#### Text excerpt

What if Agents Could Imagine? Reinforcing Open-Vocabulary HOI Comprehension through Generation

[📖 Paper] [🤗 ImagineAgent-7B] [🤗 ImagineAgent-7B-COT-SFT] [🤗 Dataset]

👀 About OV-HOI

OV-HOI is a novel framework that leverages tool-augmented reinforcement learning for open-vocabulary human-object interaction (HOI) detection.

Unlike prior methods that treat human-object interactions as monolithic entities, OV-HOI innovatively decomposes interactions into discriminative spatial-temporal primitives while dynamically invoking domain-specific tools for cross-modal reasoning, thereby enabling robust zero-shot generalization.

🎯 Core Task

Input:

Image containing human-object interactions
Text query for open-vocabulary recognition
Pre-defined action and object vocabulary

Output:

Detected human-object pairs with interaction labels
Reasoning chain with tool invocation

Reasoning Process:

Human-Object Localization: Detect human and object instances in the image using detection tools
Spatial Relation Analysis: Analyze spatial relationships between human and object (distance, orientation, contact)
Action Reasoning: Infer possible interaction types based on detected entities and their relationships
Scoring & Selection: Compare inferred interactions with text queries and select highest-scoring matches

🏗️ Architecture

Pipeline of the proposed method. This work adopts a two-stage training process. The first stage introduces an innovative tool-augmented CoT dataset for SFT, which decomposes HOI into contextual sub-components with multi-tool integration (human detection, object detection, spatial analysis). The second stage proposes a hierarchical reward framework for GRPO optimization, which incorporates accuracy, format, tool-usage efficiency, and spatial relation relevance for reliable HOI detection.

########

(Task brief):
Using the OV-HOI text above, answer each question briefly.
(a) Which three spatial relationships between human and object does the Spatial Relation Analysis step examine?
(b) What kinds of tools does the first training stage's dataset integrate?
(c) Which four factors does the hierarchical reward framework incorporate?

#### Data shown

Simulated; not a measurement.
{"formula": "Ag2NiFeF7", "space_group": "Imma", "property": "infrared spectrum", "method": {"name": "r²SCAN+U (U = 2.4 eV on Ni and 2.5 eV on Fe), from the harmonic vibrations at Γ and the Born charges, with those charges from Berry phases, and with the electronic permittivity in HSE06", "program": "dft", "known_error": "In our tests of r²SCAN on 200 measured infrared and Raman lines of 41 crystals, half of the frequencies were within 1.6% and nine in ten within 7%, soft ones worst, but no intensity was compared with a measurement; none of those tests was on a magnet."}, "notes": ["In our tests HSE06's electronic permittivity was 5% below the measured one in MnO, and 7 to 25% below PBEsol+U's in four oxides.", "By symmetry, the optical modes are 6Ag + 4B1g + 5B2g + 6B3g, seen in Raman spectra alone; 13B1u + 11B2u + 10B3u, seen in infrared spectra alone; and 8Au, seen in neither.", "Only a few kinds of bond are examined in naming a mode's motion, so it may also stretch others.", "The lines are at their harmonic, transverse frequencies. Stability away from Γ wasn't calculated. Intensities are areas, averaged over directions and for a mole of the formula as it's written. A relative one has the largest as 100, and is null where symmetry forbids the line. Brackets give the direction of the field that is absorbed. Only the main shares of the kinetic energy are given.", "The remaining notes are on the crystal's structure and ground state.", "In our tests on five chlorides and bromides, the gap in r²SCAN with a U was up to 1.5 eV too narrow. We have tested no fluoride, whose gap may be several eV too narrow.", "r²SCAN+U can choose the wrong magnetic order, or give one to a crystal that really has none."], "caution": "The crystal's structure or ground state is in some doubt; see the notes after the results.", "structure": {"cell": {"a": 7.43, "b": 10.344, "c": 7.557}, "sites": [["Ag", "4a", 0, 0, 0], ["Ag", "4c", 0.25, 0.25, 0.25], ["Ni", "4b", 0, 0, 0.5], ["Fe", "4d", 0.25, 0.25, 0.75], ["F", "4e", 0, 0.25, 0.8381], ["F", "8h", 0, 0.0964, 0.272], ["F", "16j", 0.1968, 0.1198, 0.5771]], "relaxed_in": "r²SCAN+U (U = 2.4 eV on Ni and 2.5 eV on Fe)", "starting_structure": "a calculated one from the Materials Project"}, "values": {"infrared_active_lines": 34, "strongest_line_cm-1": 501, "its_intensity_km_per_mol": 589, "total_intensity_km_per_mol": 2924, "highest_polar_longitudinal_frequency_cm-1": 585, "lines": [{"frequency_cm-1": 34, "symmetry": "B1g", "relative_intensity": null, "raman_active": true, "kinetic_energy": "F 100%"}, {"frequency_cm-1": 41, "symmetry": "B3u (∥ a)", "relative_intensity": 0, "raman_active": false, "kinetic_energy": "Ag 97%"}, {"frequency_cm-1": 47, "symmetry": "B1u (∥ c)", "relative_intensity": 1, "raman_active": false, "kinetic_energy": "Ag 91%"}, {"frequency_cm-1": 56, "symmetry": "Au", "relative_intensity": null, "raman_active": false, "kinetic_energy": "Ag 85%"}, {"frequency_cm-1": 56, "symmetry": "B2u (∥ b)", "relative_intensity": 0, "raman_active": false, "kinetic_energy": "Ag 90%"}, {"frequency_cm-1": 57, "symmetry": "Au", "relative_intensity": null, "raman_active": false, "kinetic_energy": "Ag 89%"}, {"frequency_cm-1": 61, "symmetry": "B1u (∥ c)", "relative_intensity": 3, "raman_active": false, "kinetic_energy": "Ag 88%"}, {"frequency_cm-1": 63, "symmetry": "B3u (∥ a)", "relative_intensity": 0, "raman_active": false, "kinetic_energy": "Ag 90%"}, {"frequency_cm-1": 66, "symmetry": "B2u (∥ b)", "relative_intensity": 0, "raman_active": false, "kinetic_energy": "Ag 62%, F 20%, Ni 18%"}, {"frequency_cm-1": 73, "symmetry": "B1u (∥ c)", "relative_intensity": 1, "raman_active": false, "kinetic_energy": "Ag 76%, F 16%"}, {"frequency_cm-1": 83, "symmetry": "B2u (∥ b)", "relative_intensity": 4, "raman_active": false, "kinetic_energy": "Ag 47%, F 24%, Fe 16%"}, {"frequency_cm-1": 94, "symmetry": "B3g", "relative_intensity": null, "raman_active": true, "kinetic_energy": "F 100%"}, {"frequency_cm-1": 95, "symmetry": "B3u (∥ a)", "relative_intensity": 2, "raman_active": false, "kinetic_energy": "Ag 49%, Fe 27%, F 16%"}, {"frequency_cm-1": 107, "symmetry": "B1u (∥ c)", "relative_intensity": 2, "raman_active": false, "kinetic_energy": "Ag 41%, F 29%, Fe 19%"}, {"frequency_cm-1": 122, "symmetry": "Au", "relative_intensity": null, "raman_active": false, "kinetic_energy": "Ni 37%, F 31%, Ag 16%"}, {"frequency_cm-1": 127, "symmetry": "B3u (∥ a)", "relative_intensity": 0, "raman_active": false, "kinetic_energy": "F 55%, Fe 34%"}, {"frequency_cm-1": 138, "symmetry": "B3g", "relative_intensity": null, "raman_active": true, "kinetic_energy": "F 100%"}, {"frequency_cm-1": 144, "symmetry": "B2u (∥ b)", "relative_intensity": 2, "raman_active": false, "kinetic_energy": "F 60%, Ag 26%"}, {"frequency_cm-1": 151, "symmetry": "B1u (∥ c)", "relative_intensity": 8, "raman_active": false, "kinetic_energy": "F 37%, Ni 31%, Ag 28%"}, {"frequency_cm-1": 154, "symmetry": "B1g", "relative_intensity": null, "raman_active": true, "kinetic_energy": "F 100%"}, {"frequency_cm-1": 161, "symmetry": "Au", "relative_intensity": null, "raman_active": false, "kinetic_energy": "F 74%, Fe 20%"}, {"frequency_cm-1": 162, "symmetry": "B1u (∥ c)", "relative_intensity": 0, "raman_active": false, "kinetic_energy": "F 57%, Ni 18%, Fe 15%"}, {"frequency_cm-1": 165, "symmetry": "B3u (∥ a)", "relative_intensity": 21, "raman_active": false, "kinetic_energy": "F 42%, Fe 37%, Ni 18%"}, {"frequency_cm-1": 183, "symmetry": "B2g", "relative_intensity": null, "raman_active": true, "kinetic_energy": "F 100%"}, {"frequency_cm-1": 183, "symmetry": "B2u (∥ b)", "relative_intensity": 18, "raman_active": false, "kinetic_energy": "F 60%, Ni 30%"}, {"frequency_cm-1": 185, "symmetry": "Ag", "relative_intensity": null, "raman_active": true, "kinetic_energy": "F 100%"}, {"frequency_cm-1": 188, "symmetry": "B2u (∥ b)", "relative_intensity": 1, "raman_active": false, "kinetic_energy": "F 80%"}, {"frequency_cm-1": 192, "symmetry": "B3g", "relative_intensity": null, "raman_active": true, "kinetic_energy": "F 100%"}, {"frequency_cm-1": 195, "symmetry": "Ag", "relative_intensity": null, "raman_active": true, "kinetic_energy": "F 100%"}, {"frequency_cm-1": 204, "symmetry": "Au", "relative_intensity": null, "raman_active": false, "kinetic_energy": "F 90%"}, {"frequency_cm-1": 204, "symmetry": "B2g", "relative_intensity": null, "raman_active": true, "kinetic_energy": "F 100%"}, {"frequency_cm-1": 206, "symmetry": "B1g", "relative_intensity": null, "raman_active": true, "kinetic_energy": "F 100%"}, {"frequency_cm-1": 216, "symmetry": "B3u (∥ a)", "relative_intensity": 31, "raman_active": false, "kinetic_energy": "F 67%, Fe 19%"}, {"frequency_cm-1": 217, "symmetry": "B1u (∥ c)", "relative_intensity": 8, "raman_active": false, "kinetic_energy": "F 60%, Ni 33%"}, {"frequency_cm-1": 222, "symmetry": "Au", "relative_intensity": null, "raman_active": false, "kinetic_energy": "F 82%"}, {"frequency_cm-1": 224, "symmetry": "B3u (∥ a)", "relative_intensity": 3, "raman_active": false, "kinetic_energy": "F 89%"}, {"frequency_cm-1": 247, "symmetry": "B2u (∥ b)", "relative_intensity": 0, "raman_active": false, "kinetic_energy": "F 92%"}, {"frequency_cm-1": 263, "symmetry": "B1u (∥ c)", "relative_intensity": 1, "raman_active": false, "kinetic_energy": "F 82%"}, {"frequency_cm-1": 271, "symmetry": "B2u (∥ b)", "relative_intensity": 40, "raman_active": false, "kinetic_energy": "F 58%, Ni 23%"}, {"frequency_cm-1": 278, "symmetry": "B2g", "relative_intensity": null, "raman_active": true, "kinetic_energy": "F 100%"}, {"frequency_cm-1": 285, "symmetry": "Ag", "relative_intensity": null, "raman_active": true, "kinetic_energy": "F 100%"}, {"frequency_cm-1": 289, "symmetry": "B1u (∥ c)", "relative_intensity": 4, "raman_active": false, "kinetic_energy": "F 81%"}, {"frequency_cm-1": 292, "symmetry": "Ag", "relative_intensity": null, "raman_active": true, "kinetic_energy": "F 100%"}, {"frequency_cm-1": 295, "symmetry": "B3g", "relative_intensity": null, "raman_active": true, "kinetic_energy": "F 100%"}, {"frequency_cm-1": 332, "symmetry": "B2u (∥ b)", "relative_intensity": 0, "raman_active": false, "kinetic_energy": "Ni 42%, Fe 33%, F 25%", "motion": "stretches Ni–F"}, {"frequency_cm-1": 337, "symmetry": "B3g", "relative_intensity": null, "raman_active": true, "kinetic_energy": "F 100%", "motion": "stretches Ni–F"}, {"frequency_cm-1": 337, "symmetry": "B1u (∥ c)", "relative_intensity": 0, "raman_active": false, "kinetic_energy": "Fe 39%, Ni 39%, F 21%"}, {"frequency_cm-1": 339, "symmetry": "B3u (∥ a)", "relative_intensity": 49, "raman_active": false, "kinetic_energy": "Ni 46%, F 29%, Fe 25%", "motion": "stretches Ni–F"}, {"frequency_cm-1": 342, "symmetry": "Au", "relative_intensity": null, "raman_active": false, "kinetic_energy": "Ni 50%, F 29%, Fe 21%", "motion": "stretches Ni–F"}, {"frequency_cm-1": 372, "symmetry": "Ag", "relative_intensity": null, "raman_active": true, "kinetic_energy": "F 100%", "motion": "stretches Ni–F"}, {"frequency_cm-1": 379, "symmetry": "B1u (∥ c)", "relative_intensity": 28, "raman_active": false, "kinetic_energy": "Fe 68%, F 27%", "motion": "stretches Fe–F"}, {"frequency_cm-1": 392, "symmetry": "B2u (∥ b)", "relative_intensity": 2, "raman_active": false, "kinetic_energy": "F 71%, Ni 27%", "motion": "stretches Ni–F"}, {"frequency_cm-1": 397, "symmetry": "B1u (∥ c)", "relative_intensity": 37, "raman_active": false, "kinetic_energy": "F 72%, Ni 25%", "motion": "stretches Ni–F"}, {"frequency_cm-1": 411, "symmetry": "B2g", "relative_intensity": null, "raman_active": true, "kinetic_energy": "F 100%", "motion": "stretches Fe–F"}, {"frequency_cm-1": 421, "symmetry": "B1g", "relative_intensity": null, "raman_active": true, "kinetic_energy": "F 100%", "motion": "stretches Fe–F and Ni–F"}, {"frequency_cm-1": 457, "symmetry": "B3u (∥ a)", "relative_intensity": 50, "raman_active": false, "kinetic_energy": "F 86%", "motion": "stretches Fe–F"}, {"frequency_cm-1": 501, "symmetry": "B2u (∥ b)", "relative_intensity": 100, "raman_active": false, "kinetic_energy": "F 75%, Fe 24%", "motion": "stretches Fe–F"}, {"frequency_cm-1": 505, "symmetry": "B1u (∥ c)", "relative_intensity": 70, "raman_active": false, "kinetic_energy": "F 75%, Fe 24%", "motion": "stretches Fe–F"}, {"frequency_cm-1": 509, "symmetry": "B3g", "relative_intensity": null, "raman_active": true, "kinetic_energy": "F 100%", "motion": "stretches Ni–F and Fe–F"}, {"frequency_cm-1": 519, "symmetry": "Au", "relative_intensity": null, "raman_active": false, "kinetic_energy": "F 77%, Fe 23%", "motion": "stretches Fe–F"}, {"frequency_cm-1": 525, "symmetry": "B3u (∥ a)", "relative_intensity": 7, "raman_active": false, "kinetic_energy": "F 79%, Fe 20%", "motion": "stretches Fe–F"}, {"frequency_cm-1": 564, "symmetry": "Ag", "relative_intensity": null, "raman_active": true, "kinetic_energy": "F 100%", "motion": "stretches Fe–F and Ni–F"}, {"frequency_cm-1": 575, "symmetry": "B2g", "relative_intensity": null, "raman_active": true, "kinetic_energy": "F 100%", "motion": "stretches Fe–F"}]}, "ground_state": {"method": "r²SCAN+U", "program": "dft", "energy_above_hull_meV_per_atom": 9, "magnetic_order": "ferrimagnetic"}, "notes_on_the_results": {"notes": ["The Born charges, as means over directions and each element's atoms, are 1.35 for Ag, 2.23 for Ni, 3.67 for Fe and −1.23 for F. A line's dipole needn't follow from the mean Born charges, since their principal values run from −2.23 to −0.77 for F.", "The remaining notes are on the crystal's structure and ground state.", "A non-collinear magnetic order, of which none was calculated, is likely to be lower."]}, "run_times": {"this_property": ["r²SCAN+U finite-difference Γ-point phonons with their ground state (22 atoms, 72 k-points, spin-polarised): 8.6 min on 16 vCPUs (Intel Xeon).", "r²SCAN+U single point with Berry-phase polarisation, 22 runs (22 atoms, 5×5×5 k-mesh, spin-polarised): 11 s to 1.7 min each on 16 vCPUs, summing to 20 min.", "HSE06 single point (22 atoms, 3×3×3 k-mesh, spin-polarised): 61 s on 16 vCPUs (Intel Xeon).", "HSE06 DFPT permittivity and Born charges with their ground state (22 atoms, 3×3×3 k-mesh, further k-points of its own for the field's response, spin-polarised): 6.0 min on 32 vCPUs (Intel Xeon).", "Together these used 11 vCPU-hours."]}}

########

(Problem solution):
(a) Distance, orientation, and contact.
(b) Human detection, object detection, and spatial analysis.
(c) Accuracy, format, tool-usage efficiency, and spatial relation relevance.